| Jocelyn Augustino, American Media Institute

GOP delegate sues to avoid Donald Trump vote at convention

A prominent Republican delegate has sued to prevent Donald Trump from getting his vote at the Republican National Convention. 

Carroll B. Correll Jr., a Virginia delegate to the GOP's national convention in Cleveland, filed suit in federal district court late Friday seeking a "temporary restraining order or preliminary injunction" so he does not have to cast his vote for the winner of Virginia's presidential primary, Donald Trump.

In the suit, Correll, a long time Republican party activist, says he has "not yet determined for which candidate he will cast his vote for" at the July nominating convention. But he has "resolved" that he will not vote for Trump, whom Correll says "is unfit to serve as President of the United States."

Correll's suit challenges the constitutionality of a Virginia law that binds Democratic and Republican convention delegates alike to vote for the winner of the respective party's presidential primary.

In a statement posted to Twitter Friday evening, Correll's attorney, David Rivkin, said Virginia's law "is a clear violation of the speech and association rights protected by the First Amendment."
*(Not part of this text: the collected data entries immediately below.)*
First-principles data

## defect chalcopyrite HgIn$_2$Te$_4$
HSE06 results
electron complexity factor (HSE06): 0.9
effective mass m* of electrons along the axis of smallest mass from the HSE06 hybrid functional: 0.10 m_0
HSE06 conduction-band effective mass in the heavy-mass direction: 0.14 m_0
HSE06 minimum direct CB1–CB2 splitting near the CBM: 0.94 eV
assured electron complexity factor (HSE06): 0.9
assured conduction-band density of states effective mass at the HSE06 level: 0.11 m_0

## Ag$_3$PS$_4$ [Pmn2$_1$]
r2SCAN results
density: 4.66 g/cm³
energy relative to competing phases: -21 meV atom⁻¹
crystal binding energy relative to isolated atoms: 3.24 eV/atom

## delafossite AgAlO2 [R-3m]
r2SCAN results
enthalpy of formation: -2.2 eV/atom

## HfTaPt$_6$ [P6$_3$/mmc]
PBEsol results
net magnetization: 0.0 Bohr magnetons per atom

## CaCo$_2$As$_2$(102) surface [I4/mmm]
r2SCAN results
workfunction: 4.3 eV

## Rh$_4$Ge$_3$As [Pm]
r2SCAN results
shear modulus μ: 80 GPa
modulus of elasticity in tension: 209 GPa

## Li2AgAl2 [R-3m]
r2SCAN results
shear modulus μ: 50 GPa
modulus of elasticity in tension: 119 GPa

## Ba$_2$Mg$_6$Si$_3$ [P$\bar{6}$2m]
r2SCAN results
ρ$_{ph}$(300 K) along the best-conducting direction (r2SCAN, SOC-corrected where applicable): 61.83 micro-ohm cm

## Ca$_5$CdO$_6$ [C2/m]
r2SCAN results
density: 4.15 g/cm³
energy relative to competing phases: 0 meV atom⁻¹
crystal binding energy relative to isolated atoms: 5.28 eV/atom

## Zn$_3$MnSe$_4$ [P$\bar{4}$3m]
r2SCAN+rVV10, for one domain at 0 K results
unsigned longitudinal piezoelectric modulus d in the c direction: 0.0 pC/N

## Ni$_3$RhGa$_4$ [R3]
PBEsol results
bulk modulus B$_0$: 172 GPa

## Ti$_4$GeSi$_7$ [I2$_1$2$_1$2$_1$]
isotropic Eliashberg theory in r2SCAN results
isotropic Eliashberg T$_c$ (r2SCAN): 0.0 K

## wolframite NiWO$_4$, temperature: 300, mass of: W, mass: 59.0
Boltzmann equation in r2SCAN, with W's mass set to 59 results
average phonon linewidth-to-frequency ratio at room temperature from the r2SCAN Boltzmann transport equation with the mass of one element modified: 1.50 %
off-diagonal share of the phonon thermal conductivity at room temperature from r2SCAN Boltzmann transport with one atomic species assigned a different mass: 3.48 %
four-phonon contribution to the total scattering rate of heat-carrying phonons at room temperature with one element's mass modified (BTE, r2SCAN): 4.0 %
Λ$_{50}$ at room temperature (phonon BTE, r2SCAN, mass of one element changed): 27.9 nm

## K$_2$VTe$_3$O$_{12}$(01$\bar{1}$5) surface [R$\bar{3}$m]
r2SCAN results
surface formation energy: 0.8 J/m2

## Cd5SeS4 [R3m]
r2SCAN+rVV10 results
bulk modulus B$_0$: 61 GPa

## rock-salt ScN [Fm$\bar{3}$m]
r2SCAN+rVV10 results
bulk modulus B$_0$: 217 GPa
experimental value: bulk modulus = 221 GPa (powder, synchrotron XRD in a diamond anvil cell to 53.9 GPa)

## La$_3$ScO$_6$ [Ia$\bar{3}$], temperature: 300, mass of: Sc, mass: 88.9
Boltzmann equation in PET-MAD, on a structure that the potential relaxed and DFT didn't, with Sc's mass set to 88.9 results
average κ$_L$ at room temperature (MLIP, BTE, one element's mass modified): 2.95 W/(m K)
maximum directional κ$_{lat}$ at room temperature from the phonon BTE with an ML potential and an artificial mass for one element: 2.95 W/(m K)
lowest directional κ$_L$ at room temperature from the phonon Boltzmann transport equation using a machine-learning interatomic potential, with one element's mass modified: 2.95 W/(m K)
κ$_{lat}$ anisotropy (max/min) at room temperature from the phonon BTE using an ML potential, with mass substitution on one element: 1.00
MLIP-BTE mean phonon thermal conductivity κ$_{ph}$ at room temperature with no isotopic disorder and the atomic mass of one element replaced: 2.95 W/(m K)
MLIP-BTE average phonon linewidth normalized by frequency at room temperature with mass substitution on one element: 4.14 %

## Ti$_2$SnO$_6$(10$\bar{1}$1) surface [P$\bar{3}$1m]
r2SCAN results
IP: 7.7 eV

## NaNbO$_2$ [P6$_3$/mmc]
r2SCAN+rVV10 results
net magnetization: 0.0 Bohr magnetons per atom

## Pd$_6$Se [Pnma]
r2SCAN results
net magnetization: 0.0 Bohr magnetons per atom

## B$_2$AsP [I$\bar{4}$2d]
r2SCAN+rVV10 results
bulk modulus B$_0$: 158 GPa

## MnTa$_2$O$_6$ [P4$_2$/mnm]
Boltzmann equation in r2SCAN results
remark: without scattering by spins
max-to-min anisotropy ratio of the phonon thermal conductivity at room temperature from r²SCAN BTE calculations: 1.16
lattice thermal conductivity along the least conductive direction at room temperature (BTE, r2SCAN): 5.87 W/(m K)
r2SCAN direction-averaged lattice thermal conductivity κ$_L$ at room temperature: 6.5 W/(m K)

## Sr$_3$GeN$_3$ [R$\bar{3}$]
r2SCAN results
κ$_{lat}$ along the a axis at room temperature from the phonon Boltzmann equation in r2SCAN: 4.94 W/(m K)
κ$_{ph}$(300 K) parallel to b from the Peierls–Boltzmann equation at the r²SCAN level: 4.94 W/(m K)
lattice contribution to the c-axis thermal conductivity at room temperature from Boltzmann transport theory at the r2SCAN level: 4.39 W/(m K)
Λ$_{50}$ at room temperature (phonon BTE, r2SCAN): 57.1 nm
isotopically pure average lattice thermal conductivity at room temperature (r2SCAN, BTE): 4.78 W/(m K)
r2SCAN BTE 4ph share of heat-carrying phonon scattering at room temperature: 4.0 %

## thortveitite-type In$_2$Ge$_2$O$_7$ [C2/m]
strained cells' levels (r2SCAN, without spin-orbit coupling) results
electron deformation potential: 7.2 eV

"No state has legal authority to regulate political parties' national conventions," he said, "or tell the delegate how to cast their convention ballots."

A June 13 Wall Street Journal op-ed that Rivkin co-authored with Citizens in Charge board member Eric O'Keefe asserted that state party rules "that bind delegates are also legally irrelevant."

The Republican Party of Virginia, which is not named in the lawsuit, issued a statement Friday evening on its Facebook page saying the rules for delegates "set down by both the Republican National Committee and the Republican Party of Virginia are clear, and the delegate allocation set by the voters in the March primary remain unchanged."

Under Virginia's rules, delegates to the national convention are bound through the first round of balloting. But not all of the state's delegates are committed to vote for Donald Trump, who defeated Florida Sen. Marco Rubio 35 to 32 percent in the state's primary.

Because Virginia awarded its delegates on a proportional basis after the March 1 primary, every presidential candidate "who received delegates on March 1 will get those delegates in Cleveland," David D'Onofrio, spokesman for the Republican Party of Virginia, told AMI Newswire. 

Based on the Virginia GOP primary results, Trump has 17 of Virginia's 49 delegates, while second-place finisher Rubio has 16.

Texas Sen. Ted Cruz, Ohio Gov. John Kasich, and retired neurosurgeon Ben Carson also won delegates from Virginia.

Under current national party rules, however, delegate votes for Carson, Kasich, and Rubio will not be counted, as they did not win the required majority of the votes cast in at least eight states.

One of Correll's fellow convention delegates from Virginia's 10th congressional district, Mick Staton, wrote on the website Bull Elephant on Sunday that he does "not agree with the lawsuit," because "it is already a matter of settled law."

Staton noted the Republican National Committee rules require states holding their presidential primaries before March 15 to allocate their convention delegates proportionally, as opposed to winner-take-all.

This, he argued, negates Correll's contention that he must vote for Trump, or face possible legal penalties under Virginia law for refusing to do so. "The Supreme Court has ruled in more than one case on the supremacy of the national parties over the states when it comes to the selection of national delegates and who they vote for."

Brian Schoeneman, an attorney and former head of the Fairfax County Election Board, told AMI Newswire he was skeptical of the suit's chances for success. "It strikes me as a publicity stunt," he said. 

"While there is some question as to whether state law binds delegates, most courts are going to be exceedingly hesitant to come in and decide matters that should be addressed by the governing bodies of organizations, especially political parties.

"I just don't see this going very far." Schoeneman added.